**Page excerpt:**
=-=-=
Re: [PATCH v7 2/8] iov_iter: Add a function to extract a page list from an iterator

From: David Hildenbrand
Date: Thu Jan 26 2023 - 18:43:23 EST


On 26.01.23 23:15, Al Viro wrote:
On Mon, Jan 23, 2023 at 02:24:13PM +0100, David Hildenbrand wrote:
On 23.01.23 14:19, David Howells wrote:
David Hildenbrand <david@xxxxxxxxxx> wrote:

Switching from FOLL_GET to FOLL_PIN was in the works by John H. Not sure what
the status is. Interestingly, Documentation/core-api/pin_user_pages.rst
already documents that "CASE 1: Direct IO (DIO)" uses FOLL_PIN ... which does,
unfortunately, no reflect reality yet.

Yeah - I just came across that.

Should iov_iter.c then switch entirely to using pin_user_pages(), rather than
get_user_pages()? In which case my patches only need keep track of
pinned/not-pinned and never "got".

That would be the ideal case: whenever intending to access page content, use
FOLL_PIN instead of FOLL_GET.

The issue that John was trying to sort out was that there are plenty of
callsites that do a simple put_page() instead of calling unpin_user_page().
IIRC, handling that correctly in existing code -- what was pinned must be
released via unpin_user_page() -- was the biggest workitem.

Not sure how that relates to your work here (that's why I was asking): if
you could avoid FOLL_GET, that would be great :)

Take a good look at iter_to_pipe(). It does *not* need to pin anything
(we have an ITER_SOURCE there); with this approach it will. And it
will stuff those pinned references into a pipe, where they can sit
indefinitely.

IOW, I don't believe it's a usable approach.


Not sure what makes you believe that FOLL_GET is any better for this long-term pinning, I'd like to learn about that.

As raised already somewhere in the whole discussion by me, the right way to take such a long-term ping as vmsplice() does is to use FOLL_PIN|FOLL_LONGTERM. As also raised, that will fix the last remaining vmsplice()+hugetlb COW issue as tested by the cow.c vm selftest and make sure to migrate that memory off of MIGRATE_MOVABLE/CMA memory where we cannot tolerate to have long-term unmovable memory sitting around.

--
Thanks,

David / dhildenb
=-=-=
**Problem to solve:** According to the email thread on extracting a page list from an iterator, which function must be used to release what was pinned?

**Source information:**
=-=-=
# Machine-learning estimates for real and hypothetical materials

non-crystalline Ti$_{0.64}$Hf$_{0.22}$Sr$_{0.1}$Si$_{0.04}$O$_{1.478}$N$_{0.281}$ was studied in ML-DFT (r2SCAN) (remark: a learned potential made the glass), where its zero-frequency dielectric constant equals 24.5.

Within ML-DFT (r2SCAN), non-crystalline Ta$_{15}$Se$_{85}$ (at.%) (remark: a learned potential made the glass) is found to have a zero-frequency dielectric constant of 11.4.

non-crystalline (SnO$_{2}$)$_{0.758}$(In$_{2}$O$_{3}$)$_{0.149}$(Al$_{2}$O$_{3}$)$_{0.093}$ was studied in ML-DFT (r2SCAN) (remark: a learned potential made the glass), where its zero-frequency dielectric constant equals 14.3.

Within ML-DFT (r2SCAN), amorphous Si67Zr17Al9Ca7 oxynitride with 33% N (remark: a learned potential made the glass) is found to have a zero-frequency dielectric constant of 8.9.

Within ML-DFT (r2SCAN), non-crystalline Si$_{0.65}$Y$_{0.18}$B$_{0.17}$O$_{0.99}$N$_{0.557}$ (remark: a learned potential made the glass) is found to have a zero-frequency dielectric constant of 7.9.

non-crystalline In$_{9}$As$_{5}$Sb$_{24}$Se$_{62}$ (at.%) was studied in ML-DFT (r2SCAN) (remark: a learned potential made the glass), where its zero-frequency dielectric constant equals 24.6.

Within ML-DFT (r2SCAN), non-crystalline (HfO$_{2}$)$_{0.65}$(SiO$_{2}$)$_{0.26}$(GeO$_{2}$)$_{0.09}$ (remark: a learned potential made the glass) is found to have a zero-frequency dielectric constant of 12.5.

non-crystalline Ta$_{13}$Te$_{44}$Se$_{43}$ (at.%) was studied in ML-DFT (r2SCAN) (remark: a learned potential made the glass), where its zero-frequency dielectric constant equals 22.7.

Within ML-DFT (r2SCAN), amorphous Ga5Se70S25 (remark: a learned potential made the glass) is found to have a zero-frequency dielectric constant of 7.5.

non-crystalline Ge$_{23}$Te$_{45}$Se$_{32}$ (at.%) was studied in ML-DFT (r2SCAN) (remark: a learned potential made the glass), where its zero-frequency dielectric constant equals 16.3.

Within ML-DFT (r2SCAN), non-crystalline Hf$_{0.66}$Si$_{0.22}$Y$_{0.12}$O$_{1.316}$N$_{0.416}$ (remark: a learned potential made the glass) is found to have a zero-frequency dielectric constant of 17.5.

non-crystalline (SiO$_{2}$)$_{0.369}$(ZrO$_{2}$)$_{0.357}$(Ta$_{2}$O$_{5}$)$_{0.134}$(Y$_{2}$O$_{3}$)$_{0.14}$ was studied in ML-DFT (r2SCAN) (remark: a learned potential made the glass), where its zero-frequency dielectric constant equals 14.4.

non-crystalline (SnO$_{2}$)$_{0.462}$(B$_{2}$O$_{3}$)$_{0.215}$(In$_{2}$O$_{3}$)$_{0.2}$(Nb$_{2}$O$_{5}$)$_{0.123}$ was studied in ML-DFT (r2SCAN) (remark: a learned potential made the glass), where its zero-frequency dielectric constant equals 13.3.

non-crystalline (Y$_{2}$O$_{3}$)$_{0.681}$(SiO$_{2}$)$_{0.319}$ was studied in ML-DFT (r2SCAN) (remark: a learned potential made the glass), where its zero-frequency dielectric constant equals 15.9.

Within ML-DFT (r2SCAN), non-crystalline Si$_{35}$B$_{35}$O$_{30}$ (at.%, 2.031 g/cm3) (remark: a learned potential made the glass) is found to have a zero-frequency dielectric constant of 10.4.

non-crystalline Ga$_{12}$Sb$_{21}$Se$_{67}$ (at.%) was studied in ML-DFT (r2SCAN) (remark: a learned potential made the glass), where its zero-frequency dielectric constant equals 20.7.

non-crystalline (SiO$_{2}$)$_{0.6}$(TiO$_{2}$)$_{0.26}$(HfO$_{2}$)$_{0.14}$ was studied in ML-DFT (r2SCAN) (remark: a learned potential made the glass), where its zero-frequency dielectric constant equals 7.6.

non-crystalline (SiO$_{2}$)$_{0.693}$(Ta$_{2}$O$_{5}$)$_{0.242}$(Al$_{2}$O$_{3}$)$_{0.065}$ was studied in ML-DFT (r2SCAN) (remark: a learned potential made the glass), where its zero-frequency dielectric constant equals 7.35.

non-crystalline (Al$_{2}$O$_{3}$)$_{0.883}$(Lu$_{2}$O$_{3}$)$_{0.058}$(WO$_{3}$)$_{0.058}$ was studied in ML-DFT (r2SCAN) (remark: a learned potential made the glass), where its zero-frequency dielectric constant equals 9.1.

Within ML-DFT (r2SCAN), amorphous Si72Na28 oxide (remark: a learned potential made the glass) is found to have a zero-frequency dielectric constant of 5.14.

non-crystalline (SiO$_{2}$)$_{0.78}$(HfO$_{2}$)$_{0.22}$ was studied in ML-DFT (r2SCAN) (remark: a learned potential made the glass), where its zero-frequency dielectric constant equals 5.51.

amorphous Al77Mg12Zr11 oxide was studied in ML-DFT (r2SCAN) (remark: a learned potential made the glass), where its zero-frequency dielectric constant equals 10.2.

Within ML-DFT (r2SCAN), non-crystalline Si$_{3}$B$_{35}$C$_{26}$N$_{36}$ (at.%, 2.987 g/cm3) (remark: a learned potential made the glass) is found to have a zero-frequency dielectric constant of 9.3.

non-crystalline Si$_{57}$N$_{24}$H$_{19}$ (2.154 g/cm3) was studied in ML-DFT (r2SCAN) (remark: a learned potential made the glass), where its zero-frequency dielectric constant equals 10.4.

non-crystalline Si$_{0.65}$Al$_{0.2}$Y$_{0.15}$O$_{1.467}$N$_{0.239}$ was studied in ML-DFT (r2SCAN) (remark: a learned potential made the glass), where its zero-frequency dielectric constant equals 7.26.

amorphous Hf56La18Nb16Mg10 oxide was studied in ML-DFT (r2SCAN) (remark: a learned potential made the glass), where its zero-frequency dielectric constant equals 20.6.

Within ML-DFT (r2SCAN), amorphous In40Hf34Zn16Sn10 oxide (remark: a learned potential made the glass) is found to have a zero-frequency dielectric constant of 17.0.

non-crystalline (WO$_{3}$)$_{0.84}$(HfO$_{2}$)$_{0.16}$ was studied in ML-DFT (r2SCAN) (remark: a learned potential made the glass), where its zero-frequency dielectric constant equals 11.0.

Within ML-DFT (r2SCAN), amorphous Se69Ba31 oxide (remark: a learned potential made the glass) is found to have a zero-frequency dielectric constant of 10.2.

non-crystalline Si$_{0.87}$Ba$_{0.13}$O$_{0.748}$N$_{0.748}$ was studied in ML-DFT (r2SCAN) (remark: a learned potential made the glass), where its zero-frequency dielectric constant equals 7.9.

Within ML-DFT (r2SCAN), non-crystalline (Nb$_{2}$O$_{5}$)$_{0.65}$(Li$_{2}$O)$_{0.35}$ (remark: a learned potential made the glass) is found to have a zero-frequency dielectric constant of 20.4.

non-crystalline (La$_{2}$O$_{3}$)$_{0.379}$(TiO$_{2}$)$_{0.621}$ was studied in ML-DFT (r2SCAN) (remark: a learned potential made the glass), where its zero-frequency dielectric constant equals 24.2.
=-=-=
**Response area:** unpin_user_page()